In Britain, the country of Newton and the fatherland of the evidence driven empiricist school of philosophy, space has always been absolute, not just in football, but especially in football. With their vocabulary of ‘mixers’, ‘engine rooms’ and ‘wings’ British footballers have always played in absolute spaces.
In the 1950 and 60s, the football statistician Charles Reep analysed 578 matches from English football and World Cups. Reep’s findings (which Jonathan Wilson summarily dismisses as nonsense in Inverting the Pyramid: ‘anti-intellectualism is one thing, but faith in wrong-headed pseudo-intellectualism is far worse’) were, essentially, that, since only six percent of moves consist of four or more passes, long chains of passes and possession football are actually counterproductive to the end of scoring goals. This led Reep to propose that the most effective way to play football was to play as directly as possible, getting the ball into the danger area of the opponents’ half as quickly as possible.
This is absolutist football.
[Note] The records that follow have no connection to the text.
Relaxed structures from a DFT study of Si in place of Hf paired with a vacancy of O at the 180° domain wall on (010) in polar orthorhombic (Pca21) Hf0.5Zr0.5O2

They can include metastable forms and reference structures, such as a clean host or a free molecule. Learned potentials proposed many of the starting structures, and made any amorphous part.

The defect with the wall at one place (Hf27O111SiZr28), relaxed in r2SCAN+rVV10:
167
Lattice="5.0629 5.2509 0 -5.0629 5.2509 0 0.001 0.0001 35.2089" pbc="T T T"
O -1.219 1.379 0.22
O -3.767 6.511 0.223
O 1.296 6.512 0.223
O -1.219 6.63 0.22
Hf 0.076 2.81 1.152
Zr -2.457 5.081 1.157
Zr 2.606 5.081 1.157
Hf 0.076 8.061 1.152
O -3.112 3.28 2.116
O 1.951 3.28 2.115
O -0.571 4.561 2.144
O -0.571 9.812 2.144
O -0.552 1.935 2.883
O -3.095 5.909 2.908
O 1.968 5.909 2.907
O -0.551 7.186 2.883
Hf 0.111 0.177 3.859
Hf 0.111 5.428 3.859
Zr -2.42 7.714 3.851
Zr 2.643 7.714 3.851
O -1.145 3.862 4.834
O -3.692 4.026 4.833
O 1.371 4.026 4.831
O -1.145 9.113 4.835
O -1.142 1.234 5.236
O -1.142 6.485 5.236
O -3.689 6.654 5.237
O 1.374 6.654 5.238
Hf 0.113 2.801 6.198
Zr -2.418 5.092 6.205
Zr 2.644 5.092 6.205
Hf 0.113 8.052 6.199
O -3.115 3.303 7.186
O 1.948 3.301 7.184
O -0.57 4.543 7.21
O -0.573 9.792 7.213
O -0.563 1.917 7.904
O -3.103 5.928 7.93
O 1.959 5.926 7.931
O -0.561 7.17 7.905
Hf 0.129 0.176 8.902
Hf 0.128 5.424 8.903
Zr -2.4 7.722 8.895
Zr 2.663 7.72 8.896
O -1.125 3.853 9.884
O -3.672 4.039 9.889
O 1.393 4.037 9.884
O -1.122 9.108 9.895
O -1.119 1.224 10.28
O -1.119 6.483 10.277
O -3.666 6.664 10.274
O 1.396 6.664 10.278
Hf 0.136 8.052 11.245
Hf 0.135 2.797 11.252
Zr -2.396 5.1 11.255
Zr 2.661 5.093 11.258
O -3.107 3.317 12.243
O 1.961 3.306 12.242
O -0.557 4.545 12.248
O -0.584 9.772 12.303
O -0.557 1.914 12.946
O -3.096 5.945 12.968
O 1.966 5.941 12.967
O -0.539 7.172 12.95
Hf 0.144 5.415 13.94
Zr 2.669 7.718 13.942
Hf 0.16 0.172 13.955
Zr -2.345 7.736 13.951
O -1.106 3.846 14.909
O -3.647 4.058 14.948
O 1.427 4.055 14.921
O -1.083 9.078 15.062
O -1.098 1.209 15.314
O -1.102 6.433 15.297
O -3.628 6.689 15.312
O 1.412 6.652 15.335
Hf 0.158 2.805 16.245
Zr -2.393 5.101 16.311
Zr 2.666 5.123 16.323
Hf 0.172 8.009 16.385
O -3.059 3.236 17.239
O 1.898 3.405 17.297
O -0.641 4.452 17.324
O -0.536 9.783 17.568
O -0.443 1.786 17.915
O -0.763 7.076 17.897
O -3.316 5.856 18.007
Si -4.848 5.469 18.782
Zr 2.789 7.563 18.839
Hf 0.132 5.423 18.919
Zr -2.494 7.688 18.98
O -4.038 4.275 19.832
O 1.294 4.094 19.933
O 4.033 6.039 19.924
O -1.284 3.671 20.004
O 1.456 6.714 20.187
O -1.387 8.773 20.191
O -1.119 6.303 20.29
O 1.365 1.492 20.364
Zr -2.556 5.088 21.229
Hf 0.119 2.857 21.339
Zr 2.72 5.059 21.264
Hf 0.095 7.99 21.268
O -3.174 3.317 22.192
O 1.847 3.37 22.33
O -0.668 4.536 22.305
O -0.596 9.757 22.308
O -0.72 1.84 22.868
O -3.184 5.939 23
O 1.852 5.951 22.955
O -0.645 7.173 22.986
Zr 2.554 7.702 23.933
Hf 0.049 0.172 23.979
Hf 0.041 5.423 23.957
Zr -2.48 7.704 23.984
O 1.274 3.893 24.94
O -1.244 3.983 24.922
O 3.822 4.003 24.94
O 1.272 9.14 24.904
O -1.215 1.274 25.323
O 1.309 6.634 25.348
O 1.301 1.379 25.359
O -1.208 6.502 25.367
Hf 0.01 2.811 26.296
Zr -2.511 5.072 26.299
Zr 2.542 5.088 26.298
Hf 0.016 8.056 26.296
O -1.857 3.279 27.261
O -4.395 4.558 27.279
O 0.665 4.561 27.291
O -1.855 8.53 27.26
O 0.653 1.935 28.027
O 3.206 5.909 28.043
O 0.657 7.185 28.025
O -1.866 5.903 28.05
Hf 0.002 0.177 28.999
Hf -0.002 5.428 29.005
Zr -2.532 7.71 28.992
Zr 2.532 7.709 28.999
O 1.262 3.865 29.971
O -1.255 4.017 29.968
O 3.808 4.019 29.967
O 1.262 9.116 29.968
O -1.258 1.392 30.383
O -3.805 6.488 30.382
O 1.259 6.489 30.382
O -1.258 6.645 30.384
Hf 0.006 2.801 31.337
Zr -2.527 5.086 31.345
Zr 2.537 5.085 31.344
Hf 0.005 8.053 31.337
O -1.855 3.282 32.299
O 0.664 4.558 32.325
O -1.854 8.533 32.3
O 0.664 9.81 32.324
O 0.677 1.938 33.067
O -1.846 5.902 33.095
O 3.217 5.902 33.095
O 0.676 7.189 33.066
Hf 0.032 0.185 34.045
Hf 0.032 5.436 34.044
Zr -2.498 7.706 34.039
Zr 2.565 7.705 34.038
O -1.19 3.887 34.986
O -3.738 4.003 34.988
O 1.325 4.003 34.988
O -1.19 9.138 34.986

The idea of a ‘danger area’, clearly the penalty box, is entirely Newtonian in its conception. It demands that certain types of player (qualified primarily on the grounds of physique) occupy certain positions – the Big Men go up front or in defence, near your opponents’ danger zones and your own – and perform certain roles – full-backs, in particular will look to hit the ball long.
Reep himself was most directly influential in Scandinavia (although he did help Brentford avoid relegation in 1951), and Egil Olsen’s Norway teams – whose full backs hit long cross field balls to John Carews and Tore Andre Flos – are perhaps the most obvious exponents of his absolutist football.
Reep, however, is as much a product of English football as he is an instigator, as Wilson sensibly objects: ‘just because long passing moves were rare in the English game of the fifties does not mean they were not desirable’. Newton did not claim to ‘invent’ absolute space, rather he discovered it, and the same is true of Reep’s absolute football.
This stereotyping is patently true.
Who does John Carew currently play for? Stoke City, England’s most absolutist footballers. They literally change the dimensions of the space in which they play in order to more effectively deliver the ball into the danger zones in front of their opponents’ goal.
Stoke’s directness is regularly praised in sections of the media for whom national pride is an agenda. In these same papers the eternal question of Leo Messi’s suitability for a hard night’s football in rainy Stoke on Trent is hotly debated.
Stoke’s pragmatic targeting of a logically prior space is, like the original theoriser of such a space, quintessentially English. Leo Messi’s relativist understanding of his centre-forward position is equally quintessentially continental.
They can’t both be right, but as with Leibniz and Clarke, it’s hard to say that either is totally wrong too.
Fortunately, thanks to yesterday’s ‘Reep’-ing (you see what I did there, Pardew?) of the Bolton Academy, Stoke have likely earned themselves passage to next season’s Europa League. Obviously the chances of them playing Barcelona are slim, but it will be interesting to see how those absolutist animals fare in relativism’s continental heartland: The Correspondence Redux.